CommonSolve.solve!(sim::WangLandauSimulation; kwargs...)

Run WangLandau algorithm on sim.

CommonSolve.step!(sim::WangLandauSimulation, histogram)

Run sim for a single iteration until the histogram is flat.

catchup_enabled(strat)

catchup_value(strat)

commit_trial!(state::S, statedefn::D, trial::T, old_index::I, new_index::I)

Update state by applying the trial move, using information from old_index and new_index, if necessary.

See also random_trial!, revert_trial!.

current_value(strat)

Return the current value of $\log f$ from the strat.

expected_iterations(strat)

final_value(strat)

Return the final value of $\log f$ from the strat.
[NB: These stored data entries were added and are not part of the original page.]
Simulation summary

crystal  symmetry  functional  remark  result  expt.
lithium metagermanate (Li2GeO3)  Cmc21  SCAN  -  lattice parameter along the a axis 9.579 Å; b-axis length 5.446 Å; cell length c 4.850 Å  a = 9.634, b = 5.481, c = 4.843 Å (diffraction, on the paper's own axes)
Zn3P2S8  P-4n2  MS2  -  lattice parameter along the a axis 7.841 Å; cell length c 9.039 Å  a = 7.823, c = 9.053 Å (diffraction)
Zn2MoO4(SeO3)  P21  AM05  -  lattice parameter along the a axis 5.131 Å; b-axis length 8.516 Å; cell length c 7.317 Å; angle between the a and c axes 99.67 °  -
C16 Zr2Ni  -  RPBE  -  lattice parameter along the a axis 6.550 Å; cell length c 5.292 Å  a = 6.483, c = 5.267 Å (CuAl2 (C16) type, 298 K)
orthorhombic bismuth orthotantalate  -  PBE  -  lattice parameter along the a axis 5.739 Å; b-axis length 11.917 Å; cell length c 5.041 Å  a = 5.638, b = 11.773, c = 4.961 Å (diffraction, on the paper's own axes)
galenobismutite (PbBi2S4)  -  r2SCANh  it relaxed far from the starting structure  lattice parameter along the a axis 12.209 Å; b-axis length 4.044 Å; cell length c 14.743 Å  a = 11.79, b = 14.59, c = 4.1 Å (orthorhombic galenobismutite, Pnam, Pnam setting, X-ray diffraction, on the paper's own axes)
pentasilver orthoperiodate (Ag5IO6)  R-3c  vdW-DF3-opt2  -  lattice parameter along the a axis 5.894 Å; cell length c 32.731 Å  a = 5.937, c = 32.147 Å (diffraction)
monoclinic perovskite bismuth manganese trioxide  C2/c  LDA  -  lattice parameter along the a axis 9.355 Å; b-axis length 5.372 Å; cell length c 9.499 Å; angle between the a and c axes 108.12 °  a = 9.552, b = 5.627, c = 9.878 Å (single crystal, 300 K, single-crystal X-ray diffraction, on the paper's own axes)
SmBiW2O9  Pnma  PBE+U  -  lattice parameter along the a axis 33.071 Å; b-axis length 5.756 Å; cell length c 3.988 Å  a = 32.38, b = 5.664, c = 3.996 Å (293 K, diffraction, on the paper's own axes)
geversite (platinum diantimonide)  -  MS2  -  lattice parameter along the a axis 6.464 Å  a = 6.43 Å (cubic)
KY(TeO3)2  Pnma  PBE0  -  lattice parameter along the a axis 13.725 Å; b-axis length 5.996 Å; cell length c 8.819 Å  a = 13.563, b = 5.991, c = 8.56 Å (298 K, diffraction, on the paper's own axes)
Sc5Pb3  P63/mcm  r2SCAN+rVV10  -  lattice parameter along the a axis 8.480 Å; cell length c 6.155 Å  a = 8.467, c = 6.158 Å (diffraction)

histogram_index(state::S, statedefn::D, trial::T, old_index::I) -> new_index::I

Calculate the new_index for accessing the density of states, using statedefn, trial or old_index, if necessary.

See also random_trial!.

histogram_size(statedefn::D)

Return a Tuple of integers that specify the size of the histograms. The first is canonically the number of possible energy levels accessible by statedefn.
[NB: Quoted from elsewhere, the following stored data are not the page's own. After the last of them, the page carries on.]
Calculated properties

We ran r2SCAN+rVV10 on Zn₃Te₂Se (space group Cc) and found that its energy of formation is -0.62 eV/atom. We ran r2SCAN on Zr5Hg2In (space group I4/mmm) and found that its energy of formation is -0.27 eV/atom. When Co2P5O16 (space group P2/c) is calculated with HSE06, the energy of formation is -1.92 eV/atom. When SrBi2 (space group P21/m) is calculated with r2SCAN+rVV10, the energy of formation is -0.72 eV/atom. When FeCr₈Mo₇F₄₈ (space group R3̄) is calculated with r2SCAN+U, the energy of formation is -2.91 eV/atom. When SrY2O4 (space group Pnma) is calculated with r2SCAN, the energy of formation is -3.63 eV/atom. We ran r2SCAN on Sc₃RuSi₃ (space group Pnma) and found that its energy of formation is -0.92 eV/atom. When BaSi2O2N2 (space group Pbcn) is calculated with r2SCAN+rVV10, the energy of formation is -2.35 eV/atom. We ran r2SCAN on Be₂SnSiP₄ (space group I4̄) and found that its energy of formation is -0.35 eV/atom. We ran r2SCANh on Sr₂₄Sn₃SiO₃₂ (space group Pm3̄m) and found that its energy of formation is -2.80 eV/atom. We ran r2SCAN+rVV10 on Rh₇VSe₃₆Cl₂₄ (space group P1) and found that its energy of formation is -0.50 eV/atom. We ran HSE06 on BaSn₃O₄ (space group P6̄2c) and found that its energy of formation is -1.69 eV/atom.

Calculated properties

A C atom (in C6H20HfLaN3O2; bonded to 3 H, N and La) of the adsorbed product of the step La-O-H* + Hf(NMe2)4 → La-O-Hf(NMe2)3* + HNMe2 (earlier: LaCp3 binds at O-H and loses Cp as CpH, then H2O replaces the grafted group's Cp with OH, releasing CpH (twice)) on α-cristobalite SiO2(101) slab with single (Q3) silanols at a coverage of 4.9 nm⁻² (surface coverage 0.61 nm⁻²) was studied in r2SCAN on r2SCAN+rVV10 geometries (remark: the product may have lower forms; less sure, as electrons probably drifted into a level that the hole pulls down), where its final-state Bader charge of C, including the core-hole charge equals -0.79 e and its extra electrons in the adsorbate's Bader volumes with the core hole relative to the ground state (overestimate of charge transfer) equals 0.10.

{"formula": "AuBa", "sg": "Pm-3m", "xc": "BEEF-vdW", "heat of formation [eV atom⁻¹]": -0.79}
{"formula": "scheelite LuNbO4", "sg": "I41/a", "case": "+2.4% biaxial strain in the (001) plane, other dimensions held", "xc": "PBEsol", "computed Eg [eV]": 3.71}
{"formula": "B6As5Sb", "sg": "Pm", "xc": "PET-OMat-S (machine-learned potential)", "Debye temperature ΘD from the average sound velocity [K]": 601.3}
{"formula": "Bi2GaSbTe6", "sg": "Pm", "case": "Pm order with 30% unlike pairs", "xc": "r2SCAN", "density of states N(E) averaged over approximately EF ± 0.4 eV [states/eV per atom]": 0.167}
{"formula": "Ru2DyBP", "sg": "Cmcm", "xc": "r2SCAN", "net magnetic moment μ [μB per atom]": 0.98}
{"formula": "BaGeAs2O8", "sg": "C2/m", "case": "-1.6% biaxial strain in the (001) plane", "xc": "r2SCAN", "computed minimum vertical band gap [eV]": 3.855}
{"formula": "Ga3AsTe3", "sg": "R3m", "xc": "MN15-L", "density of states N(E) averaged over approximately EF ± 0.2 eV [states/eV per atom]": 0.243}
{"formula": "NiPdSrSi5", "sg": "Imm2", "xc": "PET-OMat-S (machine-learned potential)", "mean atomic volume [Å³/atom]": 16.9}
{"formula": "ReCoGe", "sg": "P-62m", "xc": "LDA", "net magnetic moment μ [μB per atom]": 0.00}
{"formula": "C3H5N9", "sg": "P-1", "xc": "r²SCAN+D3(BJ)-ATM", "mean atomic volume [Å³/atom]": 9.7, "observed": "volume 9.92 Å³/atom (150 K, diffraction)"}
{"formula": "Fe4N3", "sg": "I4/mmm", "case": "ferromagnetic order", "xc": "HSE06", "computed Eg [eV]": 0.00}
{"formula": "LiNa2SbS4", "sg": "I-4", "case": "I-4-type order, 100% pairs of dissimilar atoms", "xc": "PBEsol", "unit-cell parameter a [Å]": 6.854, "lattice parameter c [Å]": 7.972, "ρ [g/cm³]": 2.686, "nearest-neighbor distance averaged over all atoms [Å]": 2.509}
{"formula": "C7H8N4S", "sg": "P21", "xc": "HSE06+D3", "computed minimum vertical band gap [eV]": 3.869, "hole eff. mass (directional harmonic avg.) [m₀]": 5.447}
{"formula": "molybdenum triselenide", "sg": "P6322", "xc": "PBEsol+DMFT", "remark": "doubtful: the cell's symmetry or starting geometry may have kept it from a lower structure", "quasiparticle mass renormalization": 1.075}
{"formula": "SOI2", "sg": "P21/c", "case": "1 GPa", "xc": "CAM-B3LYP", "computed Eg [eV]": 4.65}
{"formula": "Mo2Ti2CN", "sg": "Imm2", "case": "biaxial ε∥ = -3%, (100) plane", "xc": "SCAN", "computed Eg [eV]": 0.00}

initialise_state(statedefn::D) -> (state::S, index::I)

Initialise a new state::S for use in a WangLandauSimulation based on the definition statedefn::D provided to WangLandauProblem. D and S are defined by the user and D should be immutable. This function could copy a configuration that is stored in statedefn, but ideally it should reseed a new configuration. Called from CommonSolve.solve! to seed multiple threads.

isconverged(strat)

isflat(strat, hist)::Bool

Checks if histogram hist is flat according to the FlatHistogramStrategy.
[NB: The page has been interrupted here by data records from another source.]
Calculated properties

DFT-LDA run on ordered AlP0.5As0.5 [P3m1] finished: bulk modulus = 82 GPa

First-principles data

## Zr₃MoC₄ (C2/m, No. 12), +4.5% uniaxial strain along [001]
DFT (PBEsol) results
volume per atom: 12.3 Å³/atom

## Hf₂ZrTiO₈ (P2, No. 3)
PET-OMat-S (machine-learned potential) results
volume per atom: 13.7 Å³/atom

## SnGe₃SSe₃ (Pm, No. 6), at 4 GPa
DFT (LDA) results
volume per atom: 20.9 Å³/atom

## WTiC (R3m, No. 160)
DFT (PBEsol) results
volume per atom: 12.4 Å³/atom

## ordered Sn₀.₅Ge₀.₅O₂ (Cmmm, No. 65), +1.6% uniaxial strain along [100]
DFT (PBE) results
volume per atom: 11.3 Å³/atom

## ordered Si₀.₅Ge₀.₅ (Imm2, No. 44), -1% biaxial strain in the (001) plane
GFN1-xTB (tight binding) results
volume per atom: 24.0 Å³/atom

## ordered In₀.₇₅Ga₀.₂₅P (P-43m, No. 215)
DFT (PBE) results
volume per atom: 25.0 Å³/atom

## L12 MnPt₃ (Pm-3m, No. 221)
SevenNet-l3i5 (machine-learned potential) results
volume per atom: 15.2 Å³/atom
expt.: volume 14.80 Å³/atom (diffraction)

random_trial!(state::S, statedefn::D) -> trial::T, balance_factor::Real

Calculate a random trial move for state based on statedefn.

If a trial move cannot be found returns nothing.

Also returns a balance_factor for altering the acceptance probability; a good choice is the ratio of the number of possible moves from the old state to number of possible moves from the new state, which is typically needed in order to maintain detailed balance.

See also commit_trial!, revert_trial!.

revert_trial!(state::S, statedefn::D, trial::T, old_index::I, new_index::I)

Returns state to before trial move was performed, using information from old_index and new_index, if necessary.

By default this returns state unaltered. Alternatively, if this method is defined, then it should be sufficient to define amethod for commit_trial! that returns state unaltered.

See also random_trial!, commit_trial!.

system_size(statedefn::D)

Get the canonical size of statedefn, e.g. the number of lattice sites. Used to determine the size of a Monte Carlo sweep.

update!(strat)

update!(strat, sim)

update!(strat, sim)

Optionally update strat with information from the simulation sim. Returns nothing.

wl_trial!(state, old_index, statedefn, logdos, temp_hist, logf, catchup) -> new_index

Obtain a single trial move, compare to current state and commit or reject. Then increment the density of states logdos and histogram temp_hist, with logf and 1, respectively.